If the Rhodes statue must be a symbol, then let it be a symbol of our freedom to demur without hating; to criticise without silencing; to live in civil disagreement with our own history. It seems a bit thick that a boring effigy of a man you could very reasonably call a complete tool should become a monument to the established British tradition of not being a complete tool. But so be it. Rhodes must stand.

While Ian Dunt rightly reminded us not to conflate this latest student furore – an entirely legitimate debate about how we come to terms with our dubious past – with pathetic, infantilising attempts by student unions to close down debate through no-platforming controversial speakers:

The Cecil Rhodes statue does not have a voice. It is not talking. It cannot shut up any more than it already is. The petition calling for its removal does not demand that those who hold racist views or believe in colonialism should be censored. It is, admittedly, full of the usual rhetorical devices of the student censorship movement, including the insistence that the university is a “home” rather than a place of learning and a systematic misuse of the word “violence”. But the issue itself, whether the statue should be removed, is not a free speech issue. The only free speech issue which would arise is if those supporting “Rhodes Must Fall” are silenced from what is a perfectly valid debate.
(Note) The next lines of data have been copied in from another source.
DFT results

PBE+U predicts that Na$_{2}$CrP$_{2}$O$_{8}$ (Pba2) has a net magnetic moment of 0.15 μB per atom.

When Sc3Cu2Ga3 in Cmcm, No. 63 is calculated with LDA, the D(E) averaged from about 0.4 eV below to about 0.4 eV above EF is 0.689 states/eV per atom.
We ran HSE on a calcium-for-barium substitution in BaZn2 in Imma, No. 74 (1/8 substitution) and found that its substitution energy is -0.05 eV.
We ran r²SCAN on a (001) slab of Ta5Ru6Pt in Immm, No. 71 (6.3 Å thick film) and found that its D(E) averaged from about 0.2 eV below to about 0.2 eV above EF is 0.827 states/eV per atom.
When LaInZnTeSe2 in Pm is calculated with MACE-MPA-0 (machine-learned potential), the compression modulus is 18 GPa.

4. Of course if Rhodes is pulled down, clean-up efforts won’t stop there. Just as US students at Princeton have turned their attention to the segregationist views of Woodrow Wilson, why wouldn’t British students question Winston Churchill’s racist attitudes and culpability for the Bengal famine? Once we put history in the dock, we won’t be short of blokes with dodgy pasts to put on trial.

5. My personal view is that there are far more important, useful ways of trying to make amends for our past than to debate bits of carved masonry. But, I’m aware (and many opposing Rhodes Must Fall would do well to imagine themselves into the protesters’ shoes for a moment) that is easy for me to say.